I would say, tell me about the biggest failure that you've had in your life or career, right?
And so here's the thing. A smart interviewer is not asking you the question because they give a shit
about your answer. They give a shit about how you answer, all right? And I didn't get this when
I was coming up. I thought that they actually were grading me on my answers in interviews,
which is complete horseshit. They cares about how you think. And so if someone, like, you can,
you can say the biggest mess up. It's not happening to them. It happened to you. They don't care.
A humble person in that instance would say something like, I had this mess up. I should have
communicated more. I didn't. And I honestly, I underprepared for this thing. And it was on me.
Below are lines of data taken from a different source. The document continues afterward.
Calculated properties

HSE06 run on Ca4AuCu (space group I422), -2% biaxial strain in the (001) plane finished: density of states within about 0.2 eV of the Fermi energy = 0.568 states/eV per atom, energy difference ΔE with respect to the unstrained lattice = 4.916 meV per atom, mean in-plane normal stress in the tension-positive convention = -1.506 GPa
AM05 run on Cd5HgSe2Te4 (space group No. 156) (remark: doubtful: it includes the strain energy of another functional's geometry) finished: formation energy = -0.41 eV/atom
r2SCAN+SOC run on Hf2Zr4TiVN4 (space group Imm2) finished: formation energy = -1.29 eV/atom
evGW0@r2SCAN run on KMg4Sb3 (space group R-3m), +1% biaxial strain in the (0001) plane finished: calculated bandgap = 1.47 eV
PBEsol run on AuCdCuGeS3Te (space group No. 1), external pressure of 2 GPa (remark: without LO-TO splitting) finished: highest Γ-point phonon frequency = 366 cm^-1
r2SCANh run on In5Sb3SnTe (space group No. 1) finished: calculated bandgap = 0.39 eV
PBEsol run on HfSnGe2O8 (space group Cm) finished: conduction-band effective mass = 0.35 mₑ
HSE06 run on Na2SrSbF (space group P4/mmm), on the lattice of Na2SrBiF finished: calculated bandgap = 1.42 eV
PET-MAD-S 1.6 (machine-learned potential) run on OS8W3 (space group No. 65) (remark: doubtful: the cell and its end members may not have kept one structure) finished: mixing enthalpy with respect to P6/mmm WO3 and P6/mmm WS3 = 164.6 meV per atom
HSE06+D3 run on Al2Te5 (space group No. 36), ε_biax = +2% in the (001) plane, all other strains zero finished: lowest ω_opt(Γ) (< 0 if imaginary) = -29.02 cm^-1
HSE06 run on Cl4Cs2Yb (space group No. 139) (remark: doubtful) finished: V/N = 37.1 Å3/atom
HSE06 run on AlNbO4 (space group F-43m), on the lattice of GaNbO4 finished: calculated minimum direct energy gap = 6.557 eV
optB86b-vdW run on C4TiV3 (space group No. 25) finished: density of states within about 0.2 eV of the Fermi energy = 0.619 states/eV per atom
MS-B86bl run on Ir2RuW (space group No. 123) finished: formation energy = -0.30 eV/atom
PBEsol run on skutterudite IrSb3, ε_biax = -2.4% in the (111) plane, all other strains zero finished: calculated bandgap = 0.33 eV
WC run on Rb3LuCl6 (space group R-3) finished: calculated bandgap = 5.43 eV
HSE06 run on Rh7V (space group No. 225) finished: density of states within about 0.2 eV of the Fermi energy = 0.812 states/eV per atom
HSE06 run on HfTi3Cu2 (space group P4mm) (remark: doubtful: it includes the strain energy of another functional's geometry) finished: formation energy = -0.09 eV/atom
PBEsol run on 2H-SiC (space group P63mc), +2.25% shear strain between [11-20] and [1-100] finished: lowest ω_opt(Γ) (< 0 if imaginary) = 251.4 cm^-1, average electronic part of the relative permittivity = 7.151, static refractive index n(0) averaged over directions = 2.674; vs experimental value: unstrained SiC (2H, P63mc): refractive index = 2.6686 (at 500 nm); unstrained SiC (P63mc): electronic permittivity = 6.84 (along c, long-wavelength limit of Cauchy fit to measured indices)
v2-sregTM run on B2 AlRh (space group No. 221), uniaxial strain ∥ [110]: -1% finished: calculated bandgap = 0.00 eV
MS-B86bl run on InMg2SnSr (space group No. 107) finished: density of states within about 0.2 eV of the Fermi energy = 0.259 states/eV per atom
PBEsol+D3(BJ) run on AlNO2Zn2 (space group No. 36) finished: formation energy = -1.53 eV/atom
PBEsol run on Mg2SeTe (space group No. 166), external pressure of 2 GPa (remark: doubtful) finished: mean κ_lat (T = 300 K) = 4.103 W/(m·K), in-plane (⊥ c) lattice thermal conductivity at room temperature = 3.976 W/(m·K), phonon thermal conductivity along the c-axis at room temperature = 4.356 W/(m·K), average κL at room temperature (isotopically pure) = 4.184 W/(m·K)
PBEsol run on Ca2Mg3Pd2 (space group No. 12), +2% (001) biaxial strain finished: V/N = 22.7 Å3/atom
SevenNet-l3i5 (machine-learned potential) run on CaClI3Rb2 (space group No. 71) (remark: without LO-TO splitting) finished: highest Γ-point phonon frequency = 251 cm^-1
PET-OMat-S+D3(BJ) (machine-learned potential) run on MgSe6TeZn6 (space group No. 160) finished: B0 = 57 GPa
PET-OMat-S+D3(BJ) (machine-learned potential) run on K2Se4TlV (space group No. 121), uniaxial strain ∥ [001]: +2% finished: V/N = 29.7 Å3/atom
r2SCAN run on Cu3KLi2P2 (space group No. 166) finished: lowest ω_opt(Γ) (< 0 if imaginary) = 84.96 cm^-1
HSE06+D3 run on 1T-HfS2 (space group No. 164), external pressure of 2 GPa (remark: without LO-TO splitting) finished: highest Γ-point phonon frequency = 348 cm^-1; vs experimental value: HfS2 (P-3m1) at ambient pressure: highest zone-centre phonon = 336 cm⁻¹ (single crystal, Raman scattering)
MACE-MPA-0 (machine-learned potential) run on Ge7Si3 (space group No. 160), +1.6% (11-20) biaxial strain finished: lowest ω_opt(Γ) (< 0 if imaginary) = 51.66 cm^-1
MACE-MPA-0 (machine-learned potential) run on Sc2GaP (space group Cmcm) finished: formation energy = -1.05 eV/atom
mBEEF run on Ge2NbSb2Zr (space group No. 99), -3% (001) biaxial strain finished: density of states within about 0.2 eV of the Fermi energy = 0.237 states/eV per atom, energy difference ΔE with respect to the unstrained lattice = 27.68 meV per atom, mean in-plane normal stress in the tension-positive convention = -7.018 GPa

And I should have done X, Y, and Z better. This is what I would have done different next time.
The loser or the victim would be like, I didn't get any support.
no one helped me out. They didn't give me the stuff that I needed to be successful, right? And so
if I'm interviewing, I'm going to ask, what's the failure? And then the follow-up is, why do you think you failed?
And you say it that way, why do you think you failed? Because the person who's ego is like, I didn't fail.
I was great, blah, blah, blah. The person who's humble is like, oh, this is like, I should have done this.
I should have done that. And so if you want to test the traits, you ask questions that would
illuminate the trait and make that person insecure about whatever trait we're looking for.